▸ The problem
Using the passage on Pharaoh and the Israelites, please state which two things Pharaoh took before he started to make mortar for bricks.

▸ Passage provided
......

According to a source in the Talmud, he summoned the Israelites and asked them to assist him. He took a basket and a rake and started to make mortar for bricks. Whoever saw the king doing so followed suit, and in very little time all the Israelites were zealously making bricks just like their king.

As the day progressed and evening approached, Pharaoh suddenly set taskmasters over the Israelites and commanded them to count the bricks. He then ordered them to produce the same quota every day (Sota 11: A).

Pharaoh surmised that the way to entrap the Israelites was to play upon their desire for acceptance. They’d already been targeted and maligned in a propaganda campaign initiated by Pharaoh himself, who claimed the Israelites – descendants of the beloved Joseph, whose memory was still revered in Egypt – were becoming too powerful (Exodus 1:9, 10). Now his plan was to have the Israelites view this imposed workload as an opportunity to debunk the propaganda and charges of disloyalty.

......

▸ Information provided
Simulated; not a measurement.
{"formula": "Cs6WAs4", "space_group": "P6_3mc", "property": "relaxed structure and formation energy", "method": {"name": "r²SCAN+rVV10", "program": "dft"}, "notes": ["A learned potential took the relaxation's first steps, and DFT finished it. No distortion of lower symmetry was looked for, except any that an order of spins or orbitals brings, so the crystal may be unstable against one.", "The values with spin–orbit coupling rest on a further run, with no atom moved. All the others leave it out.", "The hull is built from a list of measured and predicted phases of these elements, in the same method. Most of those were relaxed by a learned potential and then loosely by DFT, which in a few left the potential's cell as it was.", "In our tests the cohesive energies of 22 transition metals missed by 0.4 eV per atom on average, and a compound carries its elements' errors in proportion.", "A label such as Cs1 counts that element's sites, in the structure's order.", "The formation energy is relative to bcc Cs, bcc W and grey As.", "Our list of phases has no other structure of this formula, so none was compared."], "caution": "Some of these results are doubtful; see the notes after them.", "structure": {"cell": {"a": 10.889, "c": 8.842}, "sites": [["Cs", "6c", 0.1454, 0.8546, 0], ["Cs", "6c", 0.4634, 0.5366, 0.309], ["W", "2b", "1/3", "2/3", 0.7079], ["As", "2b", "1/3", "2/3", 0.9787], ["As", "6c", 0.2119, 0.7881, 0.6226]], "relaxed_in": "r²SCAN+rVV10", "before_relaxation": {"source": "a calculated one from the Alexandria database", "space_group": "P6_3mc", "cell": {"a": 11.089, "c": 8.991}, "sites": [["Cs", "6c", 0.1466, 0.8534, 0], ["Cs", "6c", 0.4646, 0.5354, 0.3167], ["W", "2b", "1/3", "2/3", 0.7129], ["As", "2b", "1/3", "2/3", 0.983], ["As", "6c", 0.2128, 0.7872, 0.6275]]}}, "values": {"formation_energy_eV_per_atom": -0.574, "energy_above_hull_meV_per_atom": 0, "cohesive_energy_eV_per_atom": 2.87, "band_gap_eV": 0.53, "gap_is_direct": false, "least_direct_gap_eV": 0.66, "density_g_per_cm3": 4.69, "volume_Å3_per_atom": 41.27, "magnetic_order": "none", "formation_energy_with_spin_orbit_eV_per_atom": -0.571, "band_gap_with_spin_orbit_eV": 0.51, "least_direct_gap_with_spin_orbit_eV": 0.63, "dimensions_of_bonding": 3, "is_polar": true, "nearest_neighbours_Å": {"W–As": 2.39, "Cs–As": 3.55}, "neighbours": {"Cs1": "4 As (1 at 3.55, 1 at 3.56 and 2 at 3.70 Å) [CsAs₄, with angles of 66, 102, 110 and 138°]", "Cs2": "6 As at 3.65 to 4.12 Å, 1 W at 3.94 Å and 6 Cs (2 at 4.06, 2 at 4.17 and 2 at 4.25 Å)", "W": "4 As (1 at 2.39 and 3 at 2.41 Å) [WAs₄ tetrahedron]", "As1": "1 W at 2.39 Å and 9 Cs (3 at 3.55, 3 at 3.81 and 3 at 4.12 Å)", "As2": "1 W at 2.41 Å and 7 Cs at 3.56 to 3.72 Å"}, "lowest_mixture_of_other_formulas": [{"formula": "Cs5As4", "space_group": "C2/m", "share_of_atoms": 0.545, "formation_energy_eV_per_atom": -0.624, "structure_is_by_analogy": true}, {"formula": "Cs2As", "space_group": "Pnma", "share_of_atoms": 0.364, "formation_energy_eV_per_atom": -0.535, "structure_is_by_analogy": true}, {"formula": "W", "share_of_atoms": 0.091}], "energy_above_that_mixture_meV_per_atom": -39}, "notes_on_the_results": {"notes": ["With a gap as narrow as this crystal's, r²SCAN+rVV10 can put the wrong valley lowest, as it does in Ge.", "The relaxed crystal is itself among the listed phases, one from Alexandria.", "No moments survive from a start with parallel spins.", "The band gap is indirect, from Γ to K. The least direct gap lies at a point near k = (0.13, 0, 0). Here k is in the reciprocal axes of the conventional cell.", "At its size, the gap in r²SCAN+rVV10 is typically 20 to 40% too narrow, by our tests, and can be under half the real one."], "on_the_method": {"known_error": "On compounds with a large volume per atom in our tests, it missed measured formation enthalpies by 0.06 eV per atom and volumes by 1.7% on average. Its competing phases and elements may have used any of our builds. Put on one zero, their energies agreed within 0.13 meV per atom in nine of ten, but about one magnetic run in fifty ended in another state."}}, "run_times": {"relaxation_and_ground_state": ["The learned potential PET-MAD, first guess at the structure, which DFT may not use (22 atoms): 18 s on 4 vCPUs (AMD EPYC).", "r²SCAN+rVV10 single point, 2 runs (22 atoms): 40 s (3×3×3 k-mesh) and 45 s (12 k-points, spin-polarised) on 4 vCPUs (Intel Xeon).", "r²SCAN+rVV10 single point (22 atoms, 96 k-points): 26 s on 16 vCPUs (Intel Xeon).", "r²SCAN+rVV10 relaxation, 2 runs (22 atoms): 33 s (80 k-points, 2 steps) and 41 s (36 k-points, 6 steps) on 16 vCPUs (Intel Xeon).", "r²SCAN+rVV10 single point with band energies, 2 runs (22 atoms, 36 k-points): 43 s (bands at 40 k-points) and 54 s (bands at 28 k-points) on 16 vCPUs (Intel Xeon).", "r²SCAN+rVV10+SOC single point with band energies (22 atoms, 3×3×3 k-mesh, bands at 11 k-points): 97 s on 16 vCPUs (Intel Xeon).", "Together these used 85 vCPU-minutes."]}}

......

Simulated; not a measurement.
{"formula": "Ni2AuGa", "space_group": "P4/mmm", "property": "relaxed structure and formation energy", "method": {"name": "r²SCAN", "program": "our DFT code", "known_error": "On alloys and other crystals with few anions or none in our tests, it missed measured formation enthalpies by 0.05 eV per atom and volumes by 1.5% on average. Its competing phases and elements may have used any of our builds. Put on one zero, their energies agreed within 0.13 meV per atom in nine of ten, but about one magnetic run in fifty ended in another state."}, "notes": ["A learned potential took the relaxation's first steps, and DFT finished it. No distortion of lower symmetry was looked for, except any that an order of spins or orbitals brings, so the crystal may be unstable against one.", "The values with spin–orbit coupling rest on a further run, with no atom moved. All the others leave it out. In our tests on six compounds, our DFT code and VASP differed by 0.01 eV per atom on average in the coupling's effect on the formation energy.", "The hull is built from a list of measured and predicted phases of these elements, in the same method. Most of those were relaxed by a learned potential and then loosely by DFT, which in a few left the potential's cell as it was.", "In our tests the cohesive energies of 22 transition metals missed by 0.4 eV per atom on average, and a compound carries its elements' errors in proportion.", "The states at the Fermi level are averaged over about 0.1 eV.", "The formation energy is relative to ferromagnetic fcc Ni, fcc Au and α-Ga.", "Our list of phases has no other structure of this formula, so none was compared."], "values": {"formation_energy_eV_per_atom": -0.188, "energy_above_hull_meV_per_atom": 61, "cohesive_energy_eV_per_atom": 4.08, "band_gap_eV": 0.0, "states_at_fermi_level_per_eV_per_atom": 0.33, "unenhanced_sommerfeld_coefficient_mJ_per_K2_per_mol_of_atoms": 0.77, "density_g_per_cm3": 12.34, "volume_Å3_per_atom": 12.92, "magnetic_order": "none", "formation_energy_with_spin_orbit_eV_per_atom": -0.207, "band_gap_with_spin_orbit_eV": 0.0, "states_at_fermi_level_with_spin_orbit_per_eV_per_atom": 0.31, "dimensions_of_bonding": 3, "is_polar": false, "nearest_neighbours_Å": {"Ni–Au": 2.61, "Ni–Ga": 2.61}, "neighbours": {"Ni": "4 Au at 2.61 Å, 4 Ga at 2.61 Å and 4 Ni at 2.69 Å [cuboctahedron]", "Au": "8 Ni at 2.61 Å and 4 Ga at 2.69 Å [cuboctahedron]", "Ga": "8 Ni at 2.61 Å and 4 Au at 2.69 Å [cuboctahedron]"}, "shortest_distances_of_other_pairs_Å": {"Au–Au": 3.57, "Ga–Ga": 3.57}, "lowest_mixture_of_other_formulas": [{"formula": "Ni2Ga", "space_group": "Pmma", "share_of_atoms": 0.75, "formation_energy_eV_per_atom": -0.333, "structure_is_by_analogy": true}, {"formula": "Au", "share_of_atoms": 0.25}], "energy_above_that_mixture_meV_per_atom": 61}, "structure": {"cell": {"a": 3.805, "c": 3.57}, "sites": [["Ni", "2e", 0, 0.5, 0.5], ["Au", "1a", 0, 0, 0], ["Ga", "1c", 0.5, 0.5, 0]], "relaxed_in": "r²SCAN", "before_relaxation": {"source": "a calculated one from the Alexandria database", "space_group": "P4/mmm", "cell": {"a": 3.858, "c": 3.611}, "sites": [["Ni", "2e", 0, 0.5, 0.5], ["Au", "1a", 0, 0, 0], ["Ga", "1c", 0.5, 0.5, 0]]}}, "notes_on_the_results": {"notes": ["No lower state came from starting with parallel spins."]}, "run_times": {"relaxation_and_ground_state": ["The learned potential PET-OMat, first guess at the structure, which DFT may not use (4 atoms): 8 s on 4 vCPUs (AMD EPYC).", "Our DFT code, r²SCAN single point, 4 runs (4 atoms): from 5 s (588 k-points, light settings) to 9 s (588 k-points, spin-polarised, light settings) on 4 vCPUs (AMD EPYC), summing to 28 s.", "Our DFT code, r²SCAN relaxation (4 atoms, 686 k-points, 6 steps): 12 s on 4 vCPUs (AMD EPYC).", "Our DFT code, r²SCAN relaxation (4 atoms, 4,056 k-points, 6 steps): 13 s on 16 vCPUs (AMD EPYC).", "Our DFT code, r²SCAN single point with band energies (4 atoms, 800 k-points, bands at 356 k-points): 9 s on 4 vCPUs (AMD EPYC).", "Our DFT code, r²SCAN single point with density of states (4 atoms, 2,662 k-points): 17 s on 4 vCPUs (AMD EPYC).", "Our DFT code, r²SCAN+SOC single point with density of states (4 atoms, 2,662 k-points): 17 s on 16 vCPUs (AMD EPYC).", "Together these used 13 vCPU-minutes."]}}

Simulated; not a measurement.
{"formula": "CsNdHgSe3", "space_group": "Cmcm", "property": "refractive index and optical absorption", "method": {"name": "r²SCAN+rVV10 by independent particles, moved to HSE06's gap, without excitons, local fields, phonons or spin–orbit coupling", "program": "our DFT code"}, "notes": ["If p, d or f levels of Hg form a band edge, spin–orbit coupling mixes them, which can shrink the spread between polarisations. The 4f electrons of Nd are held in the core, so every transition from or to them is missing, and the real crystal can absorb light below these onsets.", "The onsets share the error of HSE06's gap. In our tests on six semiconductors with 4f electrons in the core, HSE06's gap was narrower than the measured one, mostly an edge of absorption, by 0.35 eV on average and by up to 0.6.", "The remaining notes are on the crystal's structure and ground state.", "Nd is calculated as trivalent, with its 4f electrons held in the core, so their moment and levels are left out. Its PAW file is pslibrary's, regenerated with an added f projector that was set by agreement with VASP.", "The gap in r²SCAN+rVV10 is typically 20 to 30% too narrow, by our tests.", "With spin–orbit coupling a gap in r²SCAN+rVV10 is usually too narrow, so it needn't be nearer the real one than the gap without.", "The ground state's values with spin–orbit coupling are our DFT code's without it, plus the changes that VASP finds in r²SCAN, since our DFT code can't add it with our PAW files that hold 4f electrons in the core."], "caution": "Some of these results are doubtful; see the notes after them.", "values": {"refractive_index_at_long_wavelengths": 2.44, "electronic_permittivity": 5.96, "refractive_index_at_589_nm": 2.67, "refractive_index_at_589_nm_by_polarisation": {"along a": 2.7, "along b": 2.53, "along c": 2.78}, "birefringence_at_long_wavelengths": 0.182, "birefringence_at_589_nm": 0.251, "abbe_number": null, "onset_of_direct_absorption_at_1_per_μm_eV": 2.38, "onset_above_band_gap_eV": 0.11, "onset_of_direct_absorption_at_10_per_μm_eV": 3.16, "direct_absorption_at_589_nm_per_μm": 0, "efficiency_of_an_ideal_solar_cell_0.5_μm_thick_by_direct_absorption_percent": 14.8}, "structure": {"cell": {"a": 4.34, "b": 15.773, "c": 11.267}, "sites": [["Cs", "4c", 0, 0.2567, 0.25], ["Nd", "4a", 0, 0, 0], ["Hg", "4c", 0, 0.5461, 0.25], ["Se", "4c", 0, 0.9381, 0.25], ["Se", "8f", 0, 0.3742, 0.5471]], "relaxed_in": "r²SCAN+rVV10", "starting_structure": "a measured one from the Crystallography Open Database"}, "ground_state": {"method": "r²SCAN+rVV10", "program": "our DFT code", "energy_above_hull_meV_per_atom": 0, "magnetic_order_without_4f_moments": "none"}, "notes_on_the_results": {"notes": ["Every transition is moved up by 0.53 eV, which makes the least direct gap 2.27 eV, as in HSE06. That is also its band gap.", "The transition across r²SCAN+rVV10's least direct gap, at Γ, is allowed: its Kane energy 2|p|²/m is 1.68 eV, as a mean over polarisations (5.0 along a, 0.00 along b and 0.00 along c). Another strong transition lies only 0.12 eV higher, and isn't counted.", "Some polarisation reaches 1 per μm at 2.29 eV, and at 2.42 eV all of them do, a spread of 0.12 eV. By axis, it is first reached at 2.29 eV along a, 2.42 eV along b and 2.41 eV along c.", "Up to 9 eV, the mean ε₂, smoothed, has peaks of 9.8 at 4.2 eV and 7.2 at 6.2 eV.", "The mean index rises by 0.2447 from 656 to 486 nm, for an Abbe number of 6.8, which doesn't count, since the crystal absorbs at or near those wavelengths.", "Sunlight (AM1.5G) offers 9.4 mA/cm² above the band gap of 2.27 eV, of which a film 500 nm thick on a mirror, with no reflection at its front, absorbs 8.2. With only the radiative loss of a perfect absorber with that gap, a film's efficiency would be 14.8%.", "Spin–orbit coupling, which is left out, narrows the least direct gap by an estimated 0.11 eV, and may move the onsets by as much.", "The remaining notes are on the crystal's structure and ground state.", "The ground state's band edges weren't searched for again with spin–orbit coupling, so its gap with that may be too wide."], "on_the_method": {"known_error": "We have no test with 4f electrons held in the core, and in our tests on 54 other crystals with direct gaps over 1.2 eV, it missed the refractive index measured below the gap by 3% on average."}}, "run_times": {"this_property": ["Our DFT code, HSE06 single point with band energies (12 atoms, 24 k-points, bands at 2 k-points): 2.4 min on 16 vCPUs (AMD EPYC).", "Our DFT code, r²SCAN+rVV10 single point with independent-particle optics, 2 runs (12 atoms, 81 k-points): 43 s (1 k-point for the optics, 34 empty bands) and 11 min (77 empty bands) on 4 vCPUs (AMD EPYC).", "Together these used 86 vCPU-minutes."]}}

......

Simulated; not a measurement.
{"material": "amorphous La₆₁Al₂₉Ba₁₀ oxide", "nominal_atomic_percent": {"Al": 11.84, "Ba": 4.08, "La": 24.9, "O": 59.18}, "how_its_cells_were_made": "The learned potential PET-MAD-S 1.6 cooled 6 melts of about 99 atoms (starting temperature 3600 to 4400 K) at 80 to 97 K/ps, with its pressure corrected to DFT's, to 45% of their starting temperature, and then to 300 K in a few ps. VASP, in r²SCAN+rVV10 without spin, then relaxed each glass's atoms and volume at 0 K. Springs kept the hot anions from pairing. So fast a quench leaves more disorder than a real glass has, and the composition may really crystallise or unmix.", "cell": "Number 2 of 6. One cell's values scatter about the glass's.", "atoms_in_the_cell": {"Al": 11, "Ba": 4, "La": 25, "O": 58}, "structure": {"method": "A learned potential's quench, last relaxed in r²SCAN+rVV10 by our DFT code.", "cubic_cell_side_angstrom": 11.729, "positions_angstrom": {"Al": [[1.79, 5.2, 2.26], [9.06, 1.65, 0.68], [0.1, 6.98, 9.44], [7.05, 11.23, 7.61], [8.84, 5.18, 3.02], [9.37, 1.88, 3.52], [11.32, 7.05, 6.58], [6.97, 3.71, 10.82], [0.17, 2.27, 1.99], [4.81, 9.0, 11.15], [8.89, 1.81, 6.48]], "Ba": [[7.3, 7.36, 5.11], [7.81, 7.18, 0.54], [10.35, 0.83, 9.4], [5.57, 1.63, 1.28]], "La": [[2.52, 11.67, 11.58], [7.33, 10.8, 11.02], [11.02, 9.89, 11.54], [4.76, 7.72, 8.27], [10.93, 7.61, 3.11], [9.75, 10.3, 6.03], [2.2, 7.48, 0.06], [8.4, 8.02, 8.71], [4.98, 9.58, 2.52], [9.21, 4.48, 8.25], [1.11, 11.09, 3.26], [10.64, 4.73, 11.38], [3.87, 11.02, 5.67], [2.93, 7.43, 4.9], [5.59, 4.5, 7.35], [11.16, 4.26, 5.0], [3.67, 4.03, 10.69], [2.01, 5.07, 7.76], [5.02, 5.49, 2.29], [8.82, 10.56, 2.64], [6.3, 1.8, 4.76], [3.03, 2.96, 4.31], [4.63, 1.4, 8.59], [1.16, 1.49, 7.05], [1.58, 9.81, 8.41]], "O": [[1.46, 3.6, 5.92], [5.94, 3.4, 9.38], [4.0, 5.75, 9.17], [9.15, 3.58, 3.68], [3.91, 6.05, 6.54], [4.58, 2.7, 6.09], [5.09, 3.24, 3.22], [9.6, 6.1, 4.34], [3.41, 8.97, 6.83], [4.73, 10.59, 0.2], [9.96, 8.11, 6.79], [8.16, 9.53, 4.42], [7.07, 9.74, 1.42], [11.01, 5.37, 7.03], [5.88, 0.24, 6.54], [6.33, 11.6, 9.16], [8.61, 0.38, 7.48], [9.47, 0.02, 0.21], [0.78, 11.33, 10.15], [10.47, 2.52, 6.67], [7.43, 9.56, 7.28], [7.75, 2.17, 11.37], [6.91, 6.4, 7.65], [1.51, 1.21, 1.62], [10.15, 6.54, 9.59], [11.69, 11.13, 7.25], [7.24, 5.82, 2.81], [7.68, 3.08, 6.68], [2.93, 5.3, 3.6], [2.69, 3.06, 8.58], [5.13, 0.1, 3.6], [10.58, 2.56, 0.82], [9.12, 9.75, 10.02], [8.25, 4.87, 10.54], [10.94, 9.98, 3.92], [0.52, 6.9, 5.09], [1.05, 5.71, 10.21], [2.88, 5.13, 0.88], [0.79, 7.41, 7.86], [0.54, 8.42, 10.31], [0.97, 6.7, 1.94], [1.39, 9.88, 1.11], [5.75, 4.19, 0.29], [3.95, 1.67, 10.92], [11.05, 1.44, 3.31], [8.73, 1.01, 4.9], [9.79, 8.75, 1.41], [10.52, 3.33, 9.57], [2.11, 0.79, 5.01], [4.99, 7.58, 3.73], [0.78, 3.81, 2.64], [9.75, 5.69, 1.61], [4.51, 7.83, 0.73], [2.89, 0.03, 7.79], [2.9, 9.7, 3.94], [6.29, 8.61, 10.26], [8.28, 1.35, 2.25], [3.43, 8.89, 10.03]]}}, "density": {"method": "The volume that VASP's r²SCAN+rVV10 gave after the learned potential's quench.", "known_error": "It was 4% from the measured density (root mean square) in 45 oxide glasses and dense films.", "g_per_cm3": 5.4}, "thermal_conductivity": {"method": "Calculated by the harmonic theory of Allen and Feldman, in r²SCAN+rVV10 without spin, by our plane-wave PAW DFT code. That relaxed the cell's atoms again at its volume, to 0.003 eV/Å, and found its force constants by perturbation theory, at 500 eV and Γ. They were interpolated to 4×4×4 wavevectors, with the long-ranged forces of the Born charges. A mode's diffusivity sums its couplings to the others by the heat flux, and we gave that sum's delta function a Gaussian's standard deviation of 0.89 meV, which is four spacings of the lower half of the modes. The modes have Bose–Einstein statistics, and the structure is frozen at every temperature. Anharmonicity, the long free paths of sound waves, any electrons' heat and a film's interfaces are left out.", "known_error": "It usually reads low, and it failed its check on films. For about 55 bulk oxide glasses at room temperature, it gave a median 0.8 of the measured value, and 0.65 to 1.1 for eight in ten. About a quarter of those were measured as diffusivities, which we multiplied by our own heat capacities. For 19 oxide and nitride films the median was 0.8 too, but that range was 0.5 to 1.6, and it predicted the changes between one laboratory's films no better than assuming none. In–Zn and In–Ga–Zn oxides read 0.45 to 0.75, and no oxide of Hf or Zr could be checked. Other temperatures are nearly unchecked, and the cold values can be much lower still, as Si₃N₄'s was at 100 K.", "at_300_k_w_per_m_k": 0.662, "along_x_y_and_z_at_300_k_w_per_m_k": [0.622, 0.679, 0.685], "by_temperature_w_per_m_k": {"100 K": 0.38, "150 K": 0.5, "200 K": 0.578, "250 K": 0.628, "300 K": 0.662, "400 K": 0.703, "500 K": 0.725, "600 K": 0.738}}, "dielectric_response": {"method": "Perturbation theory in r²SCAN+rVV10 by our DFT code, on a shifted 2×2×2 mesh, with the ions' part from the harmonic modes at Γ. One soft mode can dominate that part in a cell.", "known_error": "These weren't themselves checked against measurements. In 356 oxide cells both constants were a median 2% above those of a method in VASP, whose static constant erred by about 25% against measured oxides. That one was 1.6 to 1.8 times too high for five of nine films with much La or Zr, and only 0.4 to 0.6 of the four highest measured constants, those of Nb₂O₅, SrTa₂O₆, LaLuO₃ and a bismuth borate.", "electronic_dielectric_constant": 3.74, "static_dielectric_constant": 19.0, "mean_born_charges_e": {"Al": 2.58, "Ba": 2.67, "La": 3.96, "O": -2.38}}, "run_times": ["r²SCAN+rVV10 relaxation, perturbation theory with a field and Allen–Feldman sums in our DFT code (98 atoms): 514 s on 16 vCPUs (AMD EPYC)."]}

......

▸ Solution
A basket and a rake.